With the change of guard at the State Bank, the market was expecting some changes, especially in the monetary policy, which has been rigid for the last more than four months. The retirement of Dr Ishrat Husain as SBP governor has provided a reason for expecting flexibility in the policy.

The SBP mopped up Rs8 billion at a return of 8.3 per cent at a time when the market was watching the overnight rate coming down to 7.5 per cent in the early morning session.

The outflow immediately pushed up money rates and the overnight rate hit again 8.8-8.9 per cent, just below the discount rate at nine per cent.
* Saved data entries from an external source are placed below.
First-principles data

Task: estimate the MS2 result for CsCuZrS3 in Cmcm.
Answer: atomic volume 23.9 A^3/atom

Q: What does rVV10 give for orthorhombic Fe₇C₃ in Pnma, orthorhombic?
A: The formation energy is 0.13 eV per atom.

Q: What does optB88-vdW give for MoNa₃O₄Cl in P4/nmm, tetragonal?
A: The unit-cell parameter a is 7.484 angstrom and the cell length c is 5.318 angstrom.
Measurements on it find a = 7.494, c = 5.341 Å (296 K, diffraction).

Task: estimate the rev-vdW-DF2 result for α-cadmium(II) sulfate.
Answer: formation energy -1.43 eV per atom
As measured, it has a formation enthalpy of -222.22 kcal/mol (291 K).

Task: estimate the r2SCAN meta-GGA result for monoclinic arsenic(III) telluride.
Answer: E_coh 2.51 eV per atom
Measurements on As2Te3 (C2/m) find a cohesive energy of 2.64 eV per atom (heats of formation).

Q: What does r2SCAN meta-GGA give for scheelite-type barium tungstate (at the r2SCAN+rVV10 geometry) (remark: of the electrons alone, at long wavelengths)?
A: The real part of the refractive index is 1.82 and the birefringence magnitude is 0.00105.
Experiment gives BaWO4 (I41/a) a refractive index of 1.84 (tetragonal, at 1064 nm).

Q: What does DFT (PBE) give for In₃Pd₂ in P3̄m1, trigonal?
A: The formation energy is -0.47 eV per atom.
In experiments on In3Pd2 (P-3m1), the formation enthalpy is -276.1 kJ/mol (powder, 320 K, tin solution calorimetry).

Q: What does BLYP give for YAg in Pm-3m?
A: The atomic volume is 25.2 A^3/atom.
Measurements on YAg (Pm-3m) find a volume of 23.70 Å³/atom (diffraction).

Task: estimate the LAK result for Heusler Ru2MnSi in Fm-3m (remark: in its own antiferromagnetic order).
Answer: magnetic moment per atom 0.00 Bohr magnetons per atom

Task: estimate the optB86b-vdW result for ilmenite (ferrous titanate).
Answer: magnetic moment per atom 0.80 Bohr magnetons per atom

Task: estimate the DFT-LDA result for hcp holmium in P6₃/mmc, hexagonal.
Answer: atomic volume 27.9 A^3/atom
When it is measured, the volume is 31.12 Å³/atom (diffraction).

Task: estimate the rev-vdW-DF2 result for hexagonal close-packed rhenium.
Answer: B_0 377 GPa
In experiments on it, the bulk modulus is 364.6 GPa (hcp, 298 K).

Q: What does revTPSS give for C in Fd-3m?
A: The atomic volume is 5.6 A^3/atom.
Experiment gives C (Fd-3m) a volume of 5.67 Å³/atom (323 K, diffraction).

Q: What does B3LYP give for InHg₇S₆Cl₅ in P1̄, triclinic (remark: it relaxed far from the starting structure)?
A: The calculated energy gap is 2.65 eV.
As measured, InHg7S6Cl5 (triclinic) has a band gap of 2.54 eV.

Task: estimate the RPBE result for hcp Co in P63/mmc.
Answer: B_0 195 GPa
Measurements on it find a bulk modulus of 191 GPa (298 K).

Task: estimate the LAK result for rhombohedral praseodymium aluminate.
Answer: formation energy -3.53 eV per atom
Calculated properties

- NaSrCdBi (F$\bar{4}$3m): vdW-DF2 cell volume per atom 33.9 Å^3/atom
- delafossite AgAlO2 (R-3m): PET-OMAD-S (machine-learned potential) G$_{Hill}$ 63.15 GPa, aggregate Young's modulus Y (VRH) 168.0 GPa, VRH Poisson's ratio 0.330
- SiGe3N4 (Pm): PET-OMat-S (machine-learned potential) enthalpy of formation -0.23 eV atom⁻¹
- TiCr$_{3}$N$_{4}$ (Pm$\bar{3}$m): hybrid DFT (HSE06) (remark: not the ground state) net spin moment 1.05 Bohr magnetons per atom
- infinite-layer CaCuO$_{2}$: DFT-PBEsol theoretical density 4.907 g cm⁻³, mean nearest-neighbour distance 2.050 Å, unit cell dimension a 3.817 Å, c-axis length 3.149 Å, mean first-shell distance at the Cu site 1.909 Å; vs experiment: a = 3.85, c = 3.16 Å (tetragonal)
- InFeB$_{2}$O$_{6}$ (R$\bar{3}$), +2% axial strain in the [11$\bar{2}$0] direction: MACE-MPA-0 (machine-learned potential) (remark: not the ground state) strain energy E$_{s}$ 2.986 meV atom⁻¹, σ (uniaxial, tension positive) 4.757 GPa
- La$_{2}$CoGe (R3m): BEEF-vdW cell volume per atom 28.8 Å^3/atom
- Al2SiS (I-42d): MS2 (remark: doubtful: it includes the strain energy of another functional's geometry) enthalpy of formation -0.47 eV atom⁻¹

The SBP raised this money for six days.

Market analysts said the SBP had been highly sensitive about inflation, which was a prime concern also for the government witnessing a hike in food prices. They said the SBP wanted to maintain inflation at about eight per cent, which was also helpful in protecting the interest rate from wild fluctuations.

“Both inflation and interest rates are so important that credit offtake by the private sector was discouraged despite a fear of negative impact on the growth rate,” said Mr Aamir, an analyst at a brokerage house.

In the last four months, the credit offtake by the private sector dropped by 32 per cent. The slow growth has already started hitting the production that might end up with low growth rate by the manufacturing sector.

In a recent conference on monetary policy and exchange rate regime held by the State Bank, it was concluded that inflation targeting through the monetary policy was effective and it was suggested by several independent economists that this should continue in a situation like Pakistan.

The State Bank will review its monetary policy next month as it reviews the policy after every six months.

“I believe there would be no change in the monetary policy and credit flows in the coming six months. However, the next fiscal year may see some changes,” said Mr Aamir.

The government as well as the State Bank have already announced that inflation for the next fiscal year would be six per cent, which demands further tightening of the monetary policy — “if it does not affect the growth negatively and significantly”.

“Inflation targeting through the monetary policy may continue unless it fails to control inflation,” Mr Aamir added.

Some analysts believe that the government fears that high inflation could erode its credibility and produce instability for the government. Inflation witnessed a 100 per cent increase in 2004-05, over the preceding year.